Fault-Tolerant Cluster System

From GM-RKB
Jump to navigation Jump to search

A Fault-Tolerant Cluster System is a computing cluster that can guarantee High Availability.



References

2015

  • (Wikipedia, 2015) ⇒ http://en.wikipedia.org/wiki/high-availability_cluster Retrieved:2015-1-13.
    • High-availability clusters (also known as HA clusters or failover clusters) are groups of computers that support server applications that can be reliably utilized with a minimum of down-time. They operate by harnessing redundant computers in groups or clusters that provide continued service when system components fail. Without clustering, if a server running a particular application crashes, the application will be unavailable until the crashed server is fixed. HA clustering remedies this situation by detecting hardware/software faults, and immediately restarting the application on another system without requiring administrative intervention, a process known as failover. As part of this process, clustering software may configure the node before starting the application on it. For example, appropriate filesystems may need to be imported and mounted, network hardware may have to be configured, and some supporting applications may need to be running as well.

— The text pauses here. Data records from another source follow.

First-principles data

low-density amorphous InGaZnO4 (5.24 g/cm³), O atom (bonded to 2 Ga; 2.86 Å from the defect) at an O vacancy holding one H (charge +1; as H on metal; the missing O was bonded to 1 In, 1 Ga and 1 Zn; nearest metals Zn at 1.8 Å, In at 2.0 Å, Ga at 2.8 Å, Zn at 3.0 Å and Zn at 3.3 Å) by DFT-r2SCAN (remark: such values missed their lab check; a learned potential made the glass; the structure isn't a minimum in HSE06) => ¹⁷O quadrupolar coupling constant C_Q 4.98 MHz, electric-field-gradient (EFG) asymmetry η 0.49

Hg4Zn4SeS3Te4 in Pm
functional: Stillinger-Weber (force field)
average volume per atom: 26.3 Å^3/atom

Ba4HfTiZr2O12 in I4/mmm
functional: GGA-PBEsol
average volume per atom: 14.0 Å^3/atom

Ge5Si in I-4m2
functional: SevenNet-l3i5 (machine-learned potential)
average volume per atom: 23.1 Å^3/atom

BiSbN2F2 in C2/c
functional: PET-MAD-S 1.6+D3(BJ) (machine-learned potential)
average volume per atom: 14.5 Å^3/atom

Hf4CN3 in C2/m
functional: GGA-PBEsol
average volume per atom: 11.6 Å^3/atom

Ti3Co4Al5 in Pm
functional: r²SCAN
average volume per atom: 13.3 Å^3/atom

actinium nitride (AcN) in P6_3mc
functional: GGA-PBEsol
average volume per atom: 24.2 Å^3/atom

RbSrCO3F in P-6m2
functional: GGA-PBEsol
average volume per atom: 16.4 Å^3/atom
expt.: volume = 16.65 Å³/atom (293 K, diffraction)

palladium (Pd)
functional: MEAM (force field)
average volume per atom: 14.7 Å^3/atom
expt.: volume = 14.75 Å³/atom (diffraction)

fcc La in Fm-3m
functional: LDA
average volume per atom: 31.8 Å^3/atom
expt.: volume = 37.13 Å³/atom (diffraction)

Cs3VCr2F12 in Amm2
functional: PET-OMat-S (machine-learned potential)
average volume per atom: 18.6 Å^3/atom

Lu2AgLiS4 in Pm
functional: PET-OMAD-S (machine-learned potential)
average volume per atom: 20.9 Å^3/atom

Zn2SSe in P3m1
functional: PET-OMat-S+D3(BJ) (machine-learned potential)
average volume per atom: 21.0 Å^3/atom

monoclinic sodium azide
functional: PET-OMat-S (machine-learned potential)
average volume per atom: 15.1 Å^3/atom

indium disilicate (In2Si2O7) in C2/m
functional: MACE-MPA-0 (machine-learned potential)
average volume per atom: 12.4 Å^3/atom
expt.: volume = 11.89 Å³/atom (300 K, diffraction)

Sc4GaN5 in C2/m
functional: SevenNet-0 (machine-learned potential)
average volume per atom: 11.1 Å^3/atom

Computed values

At the mBEEF level, hexagonal HfNbCN (P-6m2) shows a density of states within about 0.2 eV of the Fermi level of 0.154 states/eV per atom.
At the mBJ level, K2SrMgBi2 (P-4m2) (remark: doubtful) shows a hole mass (harmonic mean over directions) of 2.192 m_e.
At the PET-OMat-S (machine-learned potential) level, trigonal MgCdHg4Te6 (P3m1) ((0001) biaxial strain, ε = +1%) shows an energy relative to the unstrained cell of 1.549 meV/atom and a mean in-plane stress, positive in tension of 0.681 GPa.
According to mBEEF, Sr3La3AlGa2Si3 (C2) has a density of states within about 0.4 eV of the Fermi level of 0.499 states/eV per atom.
At the MS2 level, tetragonal CuSc2ZrO (P4/mmm) shows a calculated band gap of 0.0 eV.
At the r2SCAN meta-GGA level, tetragonal Pd2AuAl (P4/mmm) shows a volume of 15 Å³/atom.
According to HSE06 hybrid DFT, tetragonal Pb2ScTaO6 (lead scandium tantalum oxide) (P4/mmm) (in the unit cell of Pb2AlTaO6) has a mean distance to the nearest neighbour of 2.082 Å and a mean distance from the Sc site to its 6 nearest neighbours of 1.986 Å.
At the PET-MAD-S 1.6 (machine-learned potential) level, SrZn2F6 (P-31m) (+2% uniaxial strain along [1-100], other dimensions held) shows an energy relative to the unstrained cell of 2.048 meV/atom and a uniaxial stress, positive in tension of 2.260 GPa.
At the GGA-PBEsol level, Na3In3SeS5 (P31m) (at 1.5 GPa) (remark: without LO-TO splitting) shows a highest zone-center phonon frequency of 282 cm-1.
At the r2SCAN meta-GGA level, Cs2Be2Br5Cl (Cm) shows a formation energy of -1.7 eV/atom.
According to r2SCAN meta-GGA, orthorhombic ordered Hf1.5Ti0.5CN (Pmm2) (in the unit cell of Hf3ZrC2N2) has a mean distance to the nearest neighbour of 2.270 Å and a mean distance from the Ti site to its 6 nearest neighbours of 2.305 Å.
According to HSE06 hybrid DFT, tetragonal Cs2PbBr3I (I4mm) has a calculated band gap of 2.8 eV.
According to GGA-PBEsol, tetragonal TiZn2Si (P4/mmm) has a phonon-limited resistivity at 300 K of 8 μΩ cm.
According to GGA-PBEsol, trigonal GaBNSb (P3m1) has a density of states within about 0.2 eV of the Fermi level of 0.138 states/eV per atom, a shear modulus (Hill average) of 64.58 GPa, a Young's modulus (Hill average) of 162.1 GPa, an elastic constant C11 of 212.1 GPa, an elastic constant C12 of 75.76 GPa and an elastic constant C13 of 36.48 GPa.
At the r2SCAN meta-GGA level, monoclinic ZrMoSe4 (C2/m) shows a density of states within about 0.2 eV of the Fermi level of 0.294 states/eV per atom, a spin polarisation near the Fermi level of 89.52 % and a largest spin moment on one atom of 1.742 μB.
At the GGA-PBEsol level, TiCoSi (P4/nmm) (at 15 GPa) shows a density of states within about 0.2 eV of the Fermi level of 0.803 states/eV per atom.
When unstrained ZnO (phase not stated) is measured, the band gap is 3.37 eV (bulk literature value). At the evGW0@r2SCAN level, ZnO (P42/mnm) (+0.8% uniaxial strain along [001]) shows a calculated band gap of 2.8 eV.
At the GGA-PBEsol level, hexagonal ordered LaCuGe0.5Sn0.5 (P-6m2) shows a volume of 23 Å³/atom.
According to SevenNet-l3i5 (machine-learned potential), Mg3Pt2Ag (P4/mmm) (remark: without LO-TO splitting) has a highest zone-center phonon frequency of 301 cm-1.
According to mBEEF, rhombohedral Al2Ni3In (R-3m) (remark: doubtful: it includes the strain energy of another functional's geometry) has a formation energy of -0.2 eV/atom.
According to BEEF-vdW, rhombohedral In5NAs3Sb (R3m) (at 2 GPa) has a density of states within about 0.2 eV of the Fermi level of 0.101 states/eV per atom.
At the r2SCAN meta-GGA level, monoclinic ordered Hf3Ta0.5Nb0.5Al2 (C2/m) shows a formation energy of -0.3 eV/atom.
At the r2SCAN+SOC level, hexagonal Ca3ZnAl3Ge2 (P-62m) shows a density of states within about 0.2 eV of the Fermi level of 0.307 states/eV per atom.
At the DFT-LDA level, cubic Mg2AuIn (Fm-3m) (remark: doubtful) shows a mean Fermi velocity of 13.39 10⁵ m/s.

      HA clusters are often used for critical databases, file sharing on a network, business applications, and customer services such as electronic commerce websites.

      HA cluster implementations attempt to build redundancy into a cluster to eliminate single points of failure, including multiple network connections and data storage which is redundantly connected via storage area networks.

      HA clusters usually use a heartbeat private network connection which is used to monitor the health and status of each node in the cluster. One subtle but serious condition all clustering software must be able to handle is split-brain, which occurs when all of the private links go down simultaneously, but the cluster nodes are still running. If that happens, each node in the cluster may mistakenly decide that every other node has gone down and attempt to start services that other nodes are still running. Having duplicate instances of services may cause data corruption on the shared storage.